One of the applications of Bayesian networks that very quickly illustrates their practical use is a decision support tool that has been encoded with expert knowledge for the use of non-experts. How is it “encoded with expert knowledge”? Well, talking with experts! A masterful facilitator (ahem) meets with experts in a particular domain to tease out the way they view the problem at hand, the different variables that play a role, how those variables are related and then assigning probabilities to different scenarios. Not going to lie, it can be a little tedious for the experts, as most of them don’t reflect on each observation, each step they perform, etc. It’s common to hear: “I don’t know….I just do it!” Eventually we get there.
One of the great things about Bayesian networks (IMHO) is how they can accommodate uncertainty. The world and the problems we face are riddled with uncertainty. In other decision tools, we are limited to binary options: If you observe X, they you should do Y. In a Bayesian network we use probabilities. In practice, it is rare that you definitely do Y if you observed X. Maybe if you observe X, it is 65% likely that the best option is Y. This is where Bayesian networks shine. Now stick with me, if I am losing you with the abstract “X” and “Y” stuff. The model illustrates this in practice.

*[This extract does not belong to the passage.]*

DFT results

Calculations on NaLiFe2Si4O12 (space group No. 5) with r2SCAN+U yield an E(trial's own order) − E(lowest order found, collinear or not) of 0.0 meV per magnetic atom, an energy gain of noncollinear order at fixed geometry of 0.0 meV per magnetic atom, a stabilisation energy of non-collinear magnetic order with respect to the lowest-energy collinear order of 0.0 meV per magnetic atom, a stabilisation energy of non-coplanar magnetic order with respect to the lowest-energy planar or collinear order of 0.0 meV per magnetic atom, an energy gain of the most stable spin configuration, collinear or otherwise, over ferromagnetic alignment of 7 meV per magnetic atom and a magnetisation with non-collinear order allowed of 0.00 T. With DFT (r2SCAN), we obtain for MnTiO3 (space group No. 62) an E(trial's own order) − E(lowest order found, collinear or not) of 0.6 meV per magnetic atom, an energy gain of noncollinear order at fixed geometry of 0.6 meV per magnetic atom, a spin-spin angle θ_ij of the nearest noncollinear pair of 120 deg, a stabilisation energy of non-collinear magnetic order with respect to the lowest-energy collinear order of 0.6 meV per magnetic atom, a stabilisation energy of non-coplanar magnetic order with respect to the lowest-energy planar or collinear order of 0.0 meV per magnetic atom and an energy gain of the most stable spin configuration, collinear or otherwise, over ferromagnetic alignment of 34 meV per magnetic atom. Calculations on Ca3Mo2O7 (space group Cc) with r2SCAN+U yield an E(trial's own order) − E(lowest order found, collinear or not) of 0.0 meV per magnetic atom, an energy gain of noncollinear order at fixed geometry of 0.0 meV per magnetic atom, a stabilisation energy of non-collinear magnetic order with respect to the lowest-energy collinear order of 0.0 meV per magnetic atom, a stabilisation energy of non-coplanar magnetic order with respect to the lowest-energy planar or collinear order of 0.0 meV per magnetic atom, an energy gain of the most stable spin configuration, collinear or otherwise, over ferromagnetic alignment of 39.1 meV per magnetic atom and a magnetisation with non-collinear order allowed of 0.00 T. Calculations on BiFeO4 (space group No. 109) with r2SCAN+U yield an E(trial's own order) − E(lowest order found, collinear or not) of 0.0 meV per magnetic atom, an energy gain of noncollinear order at fixed geometry of 0.0 meV per magnetic atom, a stabilisation energy of non-collinear magnetic order with respect to the lowest-energy collinear order of 0.0 meV per magnetic atom, a stabilisation energy of non-coplanar magnetic order with respect to the lowest-energy planar or collinear order of 0.0 meV per magnetic atom, an energy gain of the most stable spin configuration, collinear or otherwise, over ferromagnetic alignment of 104 meV per magnetic atom and a magnetisation with non-collinear order allowed of 0.00 T.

This recently-developed demonstration tool considers the following scenario: There is a power outage in a cold and remote location. No experts are available to fix it. Is waiting the only option? Could a non-expert be deployed? Now, let me say up front, while this model was built by real experts in this field, it should not ever be used in a real-life situation. The model would only be part of the equation and contains decisions to be taken such as “replace transformer”. However, there are no instructions on how that would be done. This is strictly for demonstrative purposes. In other words, PLEASE DO NOT TRY THIS AT HOME!
Above is a picture of a transformer. It “transforms” energy by stepping it down from a very high voltage (primary) that comes from the source of its generation to a lower voltage (secondary) that is distributed to homes and businesses connected via wires. While there are countless reasons the power can go out in a particular area; the first place to look is the transformer.
When power is lost, there is a switch that opens, essentially breaking the flow of electricity, and kills power going from the transformer.
Here is our model! It was deliberately kept very simple. The arrows can be read as “causes me to update my beliefs about”.
The main thing I learned from the experts in this field is that they are incredibly practical people. Step 1, therefore, is….go look at the transformer!! If there is an obvious problem with it – the answer is also obvious – replace it. However, most often, even when there is something wrong with the transformer, it would not be clear just by looking, as demonstrated by the 96% likelihood that there is “No Evidence of Problem”. The model is a series of steps that should be taken based on either what is observed or the result of the previous step.
One of the features of the BayesiaLab software I like best is the use of Decision Nodes. These enable us to encode different expected values associated with different scenarios and then based on the inputs, it will tell us what the best action or policy is (light blue bar). The decision support tool is dynamic so when an observation has been made or an action taken, we tell the model that and it updates what we are likely to observe next or what we should do next.
This does not use any kind of machine learning or algorithm – purely expert insight. We basically develop a “virtual expert”. In this instance, we used number of man hours for our expected values for each scenario, which sometimes include a penalty, like “Doing nothing” in a situation where the only possible outcome is that people are out of power until “something” is done.
Imagine our non-expert has been deployed (obviously not you, since you are not attempting this!) and sees there is no evidence of anything wrong with the transformer (FYI, the experts in this field have all dealt with their fair share of electrocuted squirrels that resulted in said experts being pulled from their beds in the wee hours to remove said squirrel and replace the transformer. Unsung heroes!!). When we tell the network that, our “virtual expert” tells us that the best option then is to close the switch and see what happens. Either a fuse will blow or nothing will happen. It’s scary when the answer from your experts is “you wait for the explosion”. Let’s say that our non-expert does that and the fuse does indeed blow. We tell the virtual expert that and it will tell us the next best step to take.
We continue to take actions and observe outcomes until the problem is resolved. This type of tool can be available on hand-held devices so the non-expert just enters the actions taken and the observed results. While obviously not replacing an expert, this type of tools would, nonetheless, be hugely valuable in the event it is needed.
This kind of network build is labour-intensive, but certainly worth it when critical infrastructure is in question. Consider critical infrastructure at your company. What if your expert is on vacation? What if she is retiring and her valuable experience will be lost? What if your company is growing rapidly and your experts cannot keep up with the demand? Bayesian networks can be a user-friendly, intuitive tool to support critical operations.